Well... a desirable property of semantics is that some predictions about
the behaviour of a program can be made automatically. A useful semantic view
of POP procedures is that they -parse- the stack for their arguments, and
-generate- their result. This can potentially support a rich type structure,
which is simply grammatical. However the question arises, what grammars are
appropriate for characterising this parsing. Clearly doing an arbitrary
computation is too general, so that from this point of view, procedures
that compute the number of arguments are -bad-. However the stackmark approach
works nicely, for the type of sysconslist is
<object_seq> <stackmark> => <list>
where
<object_seq> -> <object>
<object_seq> -> <object> <object_seq>
[Note that pushing something on the stack corresponds to pre-pending]

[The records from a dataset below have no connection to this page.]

a-SiO2/(Nd,Ac)O_x/a-HfO2 (Nd:Ac = 75:25 in the interlayer) by ML-r2SCAN meta-GGA (remark: a learned potential made the glass; this method failed a lab check; the HfO2 is largely crystalline) -> threshold shift -0.590 V
a-SiO2/(Ca,Dy)O_x/a-HfO2 (Ca:Dy = 50:50 in the interlayer) by ML-r2SCAN meta-GGA (remark: a learned potential made the glass; this method failed a lab check; the HfO2 is largely crystalline) -> threshold shift -0.663 V
amorphous SiO2/HfO2 gate stack with 10.9×10¹⁴ cations/cm² in its 50% Ge–50% Y oxide dipole layer by ML-r2SCAN meta-GGA (remark: a learned potential made the glass; this method failed a lab check; the HfO2 is largely crystalline) -> threshold shift -0.190 V
a-SiO2/(B,Tm)O_x/a-HfO2 (B:Tm = 50:50 in the interlayer) by ML-r2SCAN meta-GGA (remark: a learned potential made the glass; this method failed a lab check; the HfO2 is largely crystalline) -> threshold shift -0.191 V
a-SiO2/(Ti,Ga)O_x/a-HfO2 (Ti:Ga = 75:25 in the interlayer) by ML-r2SCAN meta-GGA (remark: a learned potential made the glass; this method failed a lab check; the HfO2 is largely crystalline) -> threshold shift -0.010 V
a-SiO2/(Ra,Sc)O_x/a-HfO2 (Ra:Sc = 75:25 in the interlayer) by ML-r2SCAN meta-GGA (remark: a learned potential made the glass; this method failed a lab check; the HfO2 is largely crystalline) -> threshold shift -0.915 V
a-SiO2/(Ba,Sc)O_x/a-HfO2 (Ba:Sc = 75:25 in the interlayer) by ML-r2SCAN meta-GGA (remark: a learned potential made the glass; this method failed a lab check; the HfO2 is largely crystalline) -> threshold shift -1.135 V
a-SiO2/(Ag,Be)O_x/a-HfO2 (Ag:Be = 75:25 in the interlayer) by ML-r2SCAN meta-GGA (remark: a learned potential made the glass; this method failed a lab check; the HfO2 is largely crystalline) -> threshold shift -0.816 V
a-SiO2/(Sc,Ra)O_x/a-HfO2 (Sc:Ra = 50:50 in the interlayer) by ML-r2SCAN meta-GGA (remark: a learned potential made the glass; this method failed a lab check; the HfO2 is largely crystalline) -> threshold shift -0.690 V
a-SiO2/(Ba,Al)O_x/a-HfO2 (Ba:Al = 75:25 in the interlayer) by ML-r2SCAN meta-GGA (remark: a learned potential made the glass; this method failed a lab check; the HfO2 is largely crystalline) -> threshold shift -1.076 V
a-SiO2/(Mo,In)O_x/a-HfO2 (Mo:In = 75:25 in the interlayer) by ML-r2SCAN meta-GGA (remark: a learned potential made the glass; this method failed a lab check; the HfO2 is largely crystalline) -> threshold shift -0.233 V
a-SiO2/(Th,Mg)O_x/a-HfO2 (Th:Mg = 75:25 in the interlayer) by ML-r2SCAN meta-GGA (remark: a learned potential made the glass; this method failed a lab check; the HfO2 is largely crystalline) -> threshold shift -0.387 V
amorphous SiO2/HfO2 with an oxide layer of 50% Ce and 50% Nb by ML-r2SCAN meta-GGA (remark: a learned potential made the glass; this method failed a lab check; the HfO2 is largely crystalline) -> threshold shift -0.437 V
amorphous SiO2/HfO2 with an oxide layer of 50% Pm and 50% Ti by ML-r2SCAN meta-GGA (remark: a learned potential made the glass; this method failed a lab check; the HfO2 is largely crystalline) -> threshold shift -0.282 V
a-SiO2/(Yb,Li)O_x/a-HfO2 (Yb:Li = 75:25 in the interlayer) by ML-r2SCAN meta-GGA (remark: a learned potential made the glass; this method failed a lab check; the HfO2 is largely crystalline) -> threshold shift -0.505 V
a-SiO2/(Gd,La)O_x/a-HfO2 (Gd:La = 75:25 in the interlayer) by ML-r2SCAN meta-GGA (remark: a learned potential made the glass; this method failed a lab check; the HfO2 is largely crystalline) -> threshold shift -0.506 V
a-SiO2/(B,Bi)O_x/a-HfO2 (B:Bi = 50:50 in the interlayer) by ML-r2SCAN meta-GGA (remark: a learned potential made the glass; this method failed a lab check; the HfO2 is largely crystalline) -> threshold shift -0.603 V
a-SiO2/(Ho,Sn)O_x/a-HfO2 (Ho:Sn = 75:25 in the interlayer) by ML-r2SCAN meta-GGA (remark: a learned potential made the glass; this method failed a lab check; the HfO2 is largely crystalline) -> threshold shift -0.283 V
amorphous SiO2–HfO2 dielectric stack incorporating an interlayer of boron oxide by ML-r2SCAN meta-GGA (remark: a learned potential made the glass; this method failed a lab check; the HfO2 is largely crystalline) -> threshold shift -0.140 V
a-SiO2/(Ta,P)O_x/a-HfO2 (Ta:P = 75:25 in the interlayer) by ML-r2SCAN meta-GGA (remark: a learned potential made the glass; this method failed a lab check; the HfO2 is largely crystalline) -> threshold shift -0.307 V
a-SiO2/(Ge,Ga)O_x/a-HfO2 (Ge:Ga = 75:25 in the interlayer) by ML-r2SCAN meta-GGA (remark: a learned potential made the glass; this method failed a lab check; the HfO2 is largely crystalline) -> threshold shift -0.006 V
a-SiO2/(Sc,Tc)O_x/a-HfO2 (Sc:Tc = 75:25 in the interlayer) by ML-r2SCAN meta-GGA (remark: a learned potential made the glass; this method failed a lab check; the HfO2 is largely crystalline) -> threshold shift -0.215 V
a-SiO2/(P,Sr)O_x/a-HfO2 (P:Sr = 75:25 in the interlayer) by ML-r2SCAN meta-GGA (remark: a learned potential made the glass; this method failed a lab check; the HfO2 is largely crystalline) -> threshold shift -0.615 V
a-SiO2/(Be,Tm)O_x/a-HfO2 (Be:Tm = 50:50 in the interlayer) by ML-r2SCAN meta-GGA (remark: a learned potential made the glass; this method failed a lab check; the HfO2 is largely crystalline) -> threshold shift -0.133 V
a-SiO2/(Sc,Te)O_x/a-HfO2 (Sc:Te = 50:50 in the interlayer) by ML-r2SCAN meta-GGA (remark: a learned potential made the glass; this method failed a lab check; the HfO2 is largely crystalline) -> threshold shift -0.478 V
a-SiO2/(Y,Ta)O_x/a-HfO2 (Y:Ta = 50:50 in the interlayer) by ML-r2SCAN meta-GGA (remark: a learned potential made the glass; this method failed a lab check; the HfO2 is largely crystalline) -> threshold shift -0.194 V
a-SiO2/(Mo,Sm)O_x/a-HfO2 (Mo:Sm = 75:25 in the interlayer) by ML-r2SCAN meta-GGA (remark: a learned potential made the glass; this method failed a lab check; the HfO2 is largely crystalline) -> threshold shift -0.301 V
a-SiO2/(Ag,Li)O_x/a-HfO2 (Ag:Li = 75:25 in the interlayer) by ML-r2SCAN meta-GGA (remark: a learned potential made the glass; this method failed a lab check; the HfO2 is largely crystalline) -> threshold shift -0.979 V
a-SiO2/(Mo,Pm)O_x/a-HfO2 (Mo:Pm = 50:50 in the interlayer) by ML-r2SCAN meta-GGA (remark: a learned potential made the glass; this method failed a lab check; the HfO2 is largely crystalline) -> threshold shift -0.354 V
a-SiO2/(V,Ra)O_x/a-HfO2 (V:Ra = 75:25 in the interlayer) by ML-r2SCAN meta-GGA (remark: a learned potential made the glass; this method failed a lab check; the HfO2 is largely crystalline) -> threshold shift -0.601 V
amorphous SiO2/HfO2 with an oxide layer of 75% Gd and 25% Ca by ML-r2SCAN meta-GGA (remark: a learned potential made the glass; this method failed a lab check; the HfO2 is largely crystalline) -> threshold shift -0.592 V
amorphous SiO2–HfO2 dielectric stack incorporating an interlayer of thorium oxide by ML-r2SCAN meta-GGA (remark: a learned potential made the glass; this method failed a lab check; the HfO2 is largely crystalline) -> threshold shift -0.413 V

(here ARGS => RESULTS means "parse the stack for the arguments and generate
the results). With this concept of type,
[a], [% hd() %] =>
fails to typecheck, since the stack-grammar at the call of hd is
<stackmark> <list>,
and the type of hd is
<list> => <object>
The main problem with this approach to types in POP is that a kind of
quotient operation on grammars is required, which is theoretically well
understood, but of an uncomfortable complexity class.
This kind of scheme could probably be extended to deal with structured
argument counting (e.g. #|...|# brackets). And no doubt to parametric
polymorphism, so
<list('a)> => <'a>
would be a more precise characterisation of hd.